__WORK INSTRUCTION__: Within the material below, locate the line with "When ErZr3Ru4 (Im-3m)" and the line with "When corundum-type Mg4Ta2O9", then return those two lines and all lines between them, exactly as written.

===== INPUT DATA =====

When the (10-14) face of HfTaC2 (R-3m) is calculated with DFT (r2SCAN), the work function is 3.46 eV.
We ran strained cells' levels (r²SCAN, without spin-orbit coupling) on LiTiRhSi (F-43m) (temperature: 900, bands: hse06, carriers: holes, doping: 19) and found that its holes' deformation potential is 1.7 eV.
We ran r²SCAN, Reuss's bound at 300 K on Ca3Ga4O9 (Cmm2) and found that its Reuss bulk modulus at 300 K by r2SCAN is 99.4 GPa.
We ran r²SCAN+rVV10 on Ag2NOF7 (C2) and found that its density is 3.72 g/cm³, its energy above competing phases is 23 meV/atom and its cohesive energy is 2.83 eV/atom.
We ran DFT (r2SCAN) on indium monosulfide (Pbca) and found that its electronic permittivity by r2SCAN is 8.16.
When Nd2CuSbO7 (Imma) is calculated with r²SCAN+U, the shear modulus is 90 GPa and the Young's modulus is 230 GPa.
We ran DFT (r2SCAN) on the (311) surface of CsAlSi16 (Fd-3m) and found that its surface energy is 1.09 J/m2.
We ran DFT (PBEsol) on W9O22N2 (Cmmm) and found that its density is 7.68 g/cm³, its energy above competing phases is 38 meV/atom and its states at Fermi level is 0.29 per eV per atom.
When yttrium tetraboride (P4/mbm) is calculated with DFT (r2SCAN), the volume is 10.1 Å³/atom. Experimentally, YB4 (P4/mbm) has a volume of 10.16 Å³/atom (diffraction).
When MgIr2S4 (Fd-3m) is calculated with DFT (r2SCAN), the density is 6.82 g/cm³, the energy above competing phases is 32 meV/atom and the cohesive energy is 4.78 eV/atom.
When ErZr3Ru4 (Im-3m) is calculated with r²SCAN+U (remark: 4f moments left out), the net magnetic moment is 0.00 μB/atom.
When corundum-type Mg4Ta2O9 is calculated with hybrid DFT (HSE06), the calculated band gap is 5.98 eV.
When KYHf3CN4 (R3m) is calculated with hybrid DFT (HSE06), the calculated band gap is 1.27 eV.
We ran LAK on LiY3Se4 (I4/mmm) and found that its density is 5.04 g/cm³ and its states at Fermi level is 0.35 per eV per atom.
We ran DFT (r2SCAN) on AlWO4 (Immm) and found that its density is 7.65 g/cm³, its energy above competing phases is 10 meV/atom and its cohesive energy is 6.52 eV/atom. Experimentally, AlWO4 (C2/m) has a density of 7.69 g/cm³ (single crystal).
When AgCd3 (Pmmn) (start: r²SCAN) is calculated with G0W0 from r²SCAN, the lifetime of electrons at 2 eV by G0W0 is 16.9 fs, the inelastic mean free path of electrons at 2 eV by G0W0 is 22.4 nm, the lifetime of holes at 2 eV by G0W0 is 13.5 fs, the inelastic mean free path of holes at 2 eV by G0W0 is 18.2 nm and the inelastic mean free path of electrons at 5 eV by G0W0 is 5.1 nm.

=====

__SOLUTION TO THIS PROBLEM__:
When ErZr3Ru4 (Im-3m) is calculated with r²SCAN+U (remark: 4f moments left out), the net magnetic moment is 0.00 μB/atom.
When corundum-type Mg4Ta2O9 is calculated with hybrid DFT (HSE06), the calculated band gap is 5.98 eV.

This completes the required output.